Now, as I get older, I find that I don’t relish the real flesh-burning heat of my youth. It once was a badge of honor or something, I guess, now it is just a thing to endure until you find some air conditioning. (I blame a bad bout of heat exhaustion I had in the late-oughts.) Ninety isn’t bad, unless you’re working in it. Ninety is good and warm, no matter what you’re doing. But you can, in a few days or so, get adjusted to it.

There’s a reasonably fine line here, I would say, and I think that changes over time, over the course of one’s experience and, again, what you’re having to do outside. Anything in the mid-90s seems right up next to hot. If you get over 106 degrees or so, in our usually humid climes, and it just feels painful.

But even 90 degrees, the first time you get above the mid 80s, can feel deflating.

What I’m saying is, 254 days is a long time to go between summer temperatures. This is a dawning realization, one that will prompt me to spend more of the summer outdoors.

What I’m really saying is, how is it June already? And, simultaneously, how did this month take so long to arrive?

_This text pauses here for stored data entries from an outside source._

Crystal; Space group; System; Theory; Remark; Atomic volume [Å³ per atom]; lab value
monoclinic barium palladium arsenide (BaPd2As2); C2/m; -; DFT-PBE; -; 22; -
tetragonal intermetallic TaCo3; I4/mmm; -; DFT-PBEsol; -; 12; TaCo3 (Pm-3m): volume 12.36 Å³/atom (diffraction)
monoclinic Al3Ga3As2Sb4; Pc; (2,2) superlattice; PBE+D3; -; 28; -
orthorhombic NiGe; Pnma; -; vdW-DF-cx; -; 13; volume 13.40 Å³/atom (diffraction)
trigonal HfTiCN; P3m1; -; vdW-DF-cx; -; 11; -
tetragonal Ba2SnGeO6; P4/mmm; (1,1) superlattice; DFT-PBE; -; 14; -
orthorhombic Mg3Zn3S2Se4; Pmn2_1; (2,2) superlattice; DFT-PBEsol; -; 23; -
Sb; P6/mmm; -; DFT-r2SCAN; -; 29; Sb (R-3m): volume 30.21 Å³/atom (299 K, diffraction)
tetragonal ordered Mg0.5Cd0.5O; P-4m2; -; MACE-MPA-0 (machine-learned potential); -; 14; -
hexagonal tungsten sulfide (WS2); P6_3/mmc; -; rev-vdW-DF2; -; 18; volume 17.68 Å³/atom (diffraction)
orthorhombic tin germanide (SnGe2); Imma; -; GFN1-xTB (tight binding); -; 27; -
monoclinic HfZrCN; Pm; (2,2) superlattice; PET-MAD-S 1.6 (machine-learned potential); -; 12; -
trigonal intermetallic AuNiPdSn; P3m1; -; DFT (LDA); -; 17; -
orthorhombic intermetallic Hf3Ta3Ti2; Pmma; (2,2) superlattice; DFT (LDA); -; 18; -
orthorhombic SnSiGe; Pmma; (1,1) superlattice; SevenNet-l3i5 (machine-learned potential); -; 26; -
triclinic Ge2SnSiO8; P1; (1,1) superlattice; MACE-MPA-0+D3(BJ) (machine-learned potential); -; 16; -
monoclinic In2GaAsPSb; Pc; (2,2) superlattice; PET-OMat-S (machine-learned potential); -; 29; -
L10 CuNi; -; (1,1) superlattice; PET-OMat-S (machine-learned potential); -; 11; -
tetragonal BaSrZrSnO6; P4mm; (1,1) superlattice; rigid-ion Morse (force field); -; 14; -
monoclinic Pd2AsPBr2; P2_1; -; PET-OMAD-S (machine-learned potential); doubtful: it relaxed to a cell whose proportions differ from the given one's by over 8%; 21; -
hexagonal NiSe; -; -; PET-OMat-S (machine-learned potential); -; 15; volume 15.55 Å³/atom (diffraction)
hexagonal Nb2CN; P-6m2; (4,4) superlattice; DFT-PBE; -; 11; -
tetragonal intermetallic TiNbRu2Al4; P-4m2; -; DFT-PBEsol; -; 15; -
tetragonal ordered Si0.5Ge0.5C3; P-4m2; (2,2) superlattice; DFT-PBEsol; -; 8; -
CuAu-ordered Al0.5Ga0.5N; -; (1,1) superlattice; PET-OMAD-S (machine-learned potential); -; 11; -
orthorhombic ordered PtGe0.5Si0.5; Pmc2_1; -; DFT-PBE; -; 16; -
orthorhombic indium aluminum nitride (InAl2N3); Imm2; -; DFT-PBE; -; 12; -
cubic intermetallic TiWCo4; F-43m; -; DFT-PBE; -; 12; -
MoNiCuIr; Pmmm; -; PET-OMat-S (machine-learned potential); -; 13; -
hexagonal Ti2PBr; P-6m2; -; DFT-PBE; -; 17; -
monoclinic FeSeS; P2/m; (1,1) superlattice; DFT-PBE; -; 15; -
trigonal hafnium zirconium vanadium nitride (HfZrVN3); P3m1; -; DFT-PBE; doubtful; 11; -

This is where I erased 1,600 words on the notions of things that are far off and close at hand, how time flies, but also sinks into the muck on the bottom of a lake.

It was warm enough that I decided to not go for a bike ride today. Par for the month. Err, last month. May featured the fewest rides of the year, so far. And it is starting to show on the mileage chart. Computer, show us the mileage chart!

It’s a humble set of marks, but, for me, these are good numbers.

Except, look at all of those scary little plateaus in the purple line. This chart is based on a daily mileage spreadsheet (what, you don’t run spreadsheets on things like that?) and plateaus on this chart mean no bike riding was done. Meanwhile, the colorful average daily lines just keep marching on. It’s your classic case of when projections and realities sometimes wind up at odds with one another. In May, some travel, illness, and busy schedules slowed me down. That’s something we’ll have to remedy in June. Starting tomorrow. There needs to be more distance between the purple line of reality and the only mildly ambitious green line which signifies averaging 10 miles per day.

But, first, since it is the second day of the month, I’m already one day behind on updating all of my spreadsheets, cleaning the computer, and so on. This is how I will start my weekend, which begins right … now.

Have a great June weekend everybody, and thanks for stopping by today.